For its Third Chapter, Something Other has gathered a series of works responding to the language of emergency, crisis, battle and threat that hang, heavy as storm clouds, over the political and social fabric. This language is as present in the breathless publicity of the art world as it is in the endless churn of 24-hour news; it has real, deep roots in history and the exaggerated air of fantasy. What it obscures is the difference and similarity of this state of emergency from what has come before – and what might, with work, without panic, emerge to take its place.
Writers and artists who contributed to this chapter were invited to reflect on possibility and disaster, experiences on the cusp of arriving and collapsing, memories that fold the future into the present and weave the past into now. We wanted to flex the language of emergencies, to talk about provocations and potential as much as power. This feels like a chapter that moves and contorts around the subject.
Diana Damian Martin’s A Forensics of Emergencies is a chant of definitions and anti-definitions, which tease at the knotty role of language to bind meaning and let it escape into new forms. Neil Bennun explores the disintegration of language and logic through the descent and decay of the Chinese Weather Satellite Fengyun 1-C. While Karen Christopher uses the language of the links and mouse hovers to reveal a labyrinth of possible meanings beneath apparently simple phrases.

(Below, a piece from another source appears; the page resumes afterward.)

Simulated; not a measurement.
{"formula": "Pb2(SO4)F2", "space_group": "C2/c", "property": "point defect", "of": {"defect": "interstitial H"}, "method": {"name": "HSE06 supercell at one k-point, with the atoms held where r²SCAN left them after a search in PBEsol, and corrected for its size", "program": "VASP 6.6.1, with our DFT code for the band gap and the permittivities, and pydefect 0.10.1 for the correction", "known_error": "Hydrogen's levels were 0.09 eV from measured ones on average in eight semiconductors, though in wide gaps it came out deep where a shallow state is also seen."}, "notes": ["Charges from +1 to −1 were calculated, in a supercell of 54 atoms whose images lie 9.6 Å apart. There, at one mean-value k-point, away from Γ, VASP relaxed eleven defect structures with PBEsol, and then, with r²SCAN, the best at each charge that the defect held. A relaxation stops, often at its first step in the second functional, once it is predicted to gain under 4 meV more in the first or 8 meV in the second, and that gain is counted. One that runs out of steps may have up to 50 meV left. The size correction (after Kumagai and Oba) uses a static permittivity of 20 to 40 by axis.", "Only its likeliest places were calculated, so a lower one may have been missed. Only the nearest neighbours are listed, so longer bonds may be left out.", "In such a compound of Pb, HSE06's gap may be too wide as well as too narrow, and the levels' depths err with it.", "The remaining notes are on the crystal's structure and ground state.", "The gap in r²SCAN is typically 20 to 30% too narrow, by our tests.", "With spin–orbit coupling a gap in r²SCAN is usually too narrow, so it needn't be nearer the real one than the gap without."], "structure": {"cell": {"a": 14.317, "b": 4.434, "c": 8.643, "beta": 107.91}, "sites": [["Pb", "8f", 0.155, -0.0118, 0.0765], ["S", "4e", 0, 0.5463, 0.25], ["O", "8f", -0.0054, 0.2562, 0.6077], ["O", "8f", 0.0899, 0.3609, 0.2874], ["F", "8f", 0.2471, 0.4677, 0.1209]], "relaxed_in": "r²SCAN", "starting_structure": "a measured one from the Crystallography Open Database"}, "values": {"host_band_gap_eV": 5.05, "stable_charges": [1, -1], "transition_levels": [{"charges": "+1/-1", "above_valence_band_eV": 3.29, "below_conduction_band_eV": 1.76}]}, "ground_state": {"method": "r²SCAN", "program": "our DFT code", "energy_above_hull_meV_per_atom": 0, "magnetic_order": "none"}, "notes_on_the_results": {"notes": ["VASP then ran HSE06 on four of the defect's structures and on the perfect cell, with the atoms held. Those are the states that were stable in r²SCAN or might become so, and the hybrid hasn't tested any other charge. The valence-band top is the perfect cell's highest level, moved by r²SCAN's step from its k-point to the true top, and the gap of 5.1 eV is HSE06's by our DFT code. These values leave out spin–orbit coupling, which narrows the ground state's gap by 0.52 eV.", "As the Fermi level rises through the gap, the defect's charge goes from +1 to −1. (+1/−1) lies 3.29 eV above the valence-band top and 1.76 eV below the conduction-band bottom. It takes more than one electron at once (negative U), and there the charge 0 lies 1.19 eV higher.", "Counting from the valence-band top, the study from r²SCAN's energies, in the same gap, has (+1/−1) at 3.17 eV.", "At a charge of +1, it has 2 O at 1.14 to 1.29 Å. At a charge of −1, it has 2 Pb at 2.03 to 2.09 Å, 1 F at 2.23 Å and 1 O at 2.44 Å, and one F atom has moved 0.8 Å away from it."]}, "run_times": {"this_property": ["Our DFT code, r²SCAN single point (18 atoms, 36 k-points): 10 s on 4 vCPUs (AMD EPYC).", "Our DFT code, r²SCAN single point (18 atoms, 144 k-points): 8 s on 16 vCPUs (AMD EPYC).", "Our DFT code, HSE06 single point with band energies (18 atoms, 30 k-points, bands at 3 k-points): 94 s on 16 vCPUs (AMD EPYC).", "Our DFT code, r²SCAN single point with band energies (18 atoms, 80 k-points, bands at 4 k-points): 16 s on 4 vCPUs (AMD EPYC).", "Our DFT code, r²SCAN DFPT Γ-point phonons, permittivity and Born charges with their ground state (18 atoms, 36 k-points, further k-points of its own for the field's response): 27 s on 16 vCPUs (AMD EPYC).", "pydefect, finite-size charge corrections, 21 runs: 1 to 3 s each on 4 vCPUs (AMD EPYC), summing to 45 s.", "Its runs, timed or not, include those on the perfect crystal, and the semilocal search for the defect's structures."]}}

If these writers look at the potential of words to crack open new worlds, Eirini Kartsaki addresses the ways that language limits experience in Good Enough. And Wm. Green’s Ser-ies conjures with the writing of the Futurist Manifesto, noting in particular its antiquated antipathy to women.
Lizzie Lloyd writes the experience of conversation, including all that is gained and all that is lost in translation, and Mary Paterson presents a video-poem on the impossibility of speech. Lucy Cash, meanwhile, describes the role of the public artist to find languages of representation in her reflection on a recent residency at the Nine Elms housing estate in South London.
As well as publishing this work online, we invited all the contributors to perform at our live event Reading the Internet on 27 June 2017, at Peckham Pelican in London, again collecting donations for a charity related to the theme. In this instance we raised money for Arts Emergency, an organisation that supports young people who cannot afford higher education fees to study art (in its widest sense). As part of the performance, Maddy Costa read an address to the future, inspired by the genuine and appalling state of emergency still being experienced by residents of Grenfell Tower, and written as part of an ongoing set of letters to the future published as part of our collective sister project, The Department of Feminist Conversations.